OU awaits cash boost in struggle to gain support for part-time students

五月 14, 2004

Ministers have offered The Open University a "range of assurances" about the institution's future funding - but no specific guarantees of extra cash, it emerged this week.

Both the OU and Birkbeck College, University of London, have been lobbying ministers to offer more support to part-time students amid warnings that they have been "sidelined" by the government's higher education bill.

While the bill would abolish the upfront tuition fees and offer grants for full-time undergraduates from poor backgrounds - and extra income for universities by letting them charge full-time tuition fees of £3,000 a year - it would offer no such relief to part-time students.

OU chiefs told The Times Higher that they were still optimistic that the government would find an "interim solution" before the planned funding council review of university teaching finances after 2006.
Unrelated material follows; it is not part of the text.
| crystal | system | functional | remark | nuclear quadrupole coupling constant C_Q of ¹⁷O [MHz] | EFG asymmetry parameter η |
|---|---|---|---|---|---|
| a-InGaZnO4 cooled at a rate of 3 × 10¹² K/s | O atom (bonded to 2 In, 1 Ga and 1 Zn; 3.48 Å from the defect) at an O vacancy holding one H (charge +1; as H on metal; the missing O was bonded to 2 Ga and 1 Zn; nearest metals Ga at 1.8 Å, Ga at 2.0 Å, Zn at 2.7 Å, Zn at 2.9 Å and Zn at 3.2 Å) | r2SCAN | such values missed their lab check; a learned potential made the glass; the sign means little, as η is near 1 | 2.14 | 1 |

David Vincent, pro vice-chancellor of the OU, said that ministers had given "a range of assurances" about future funding although nothing "tangible" had been received yet.

According to the latest figures, half of OU students are either unemployed or unskilled and half earn less than £25,000 a year.

The OU has argued that the introduction of tuition fees of up to £3,000 a year for full-time students from 2006 may widen the funding gap between part-time institutions and traditional universities.

Professor Vincent said: "The Open University is solvent at the moment, but our concern is the future.

"We will be facing a new economic situation from 2006 when we will be competing for research income and for staff against institutions that had benefited from a significant funding increase."

During the second reading of the higher education bill in the House of Lords last month, Baroness Boothroyd reminded the government that over the past 30 years "The Open University has by far made the greatest contribution to increasing access... so why have institutions such as The Open University not featured in this major item of legislation?"

It is understood that since the second reading of the bill in the Lords last month, both Baroness Boothroyd and OU vice-chancellor Brenda Gourley have had private meetings with ministers.

Although Professor Vincent declined to give details of the private meetings, he said: "We are grateful for comforting words, but we still have to balance our budget and we can't do so on words alone."

Professor Vincent added: "We are still hopeful that some interim solution can be found by the government."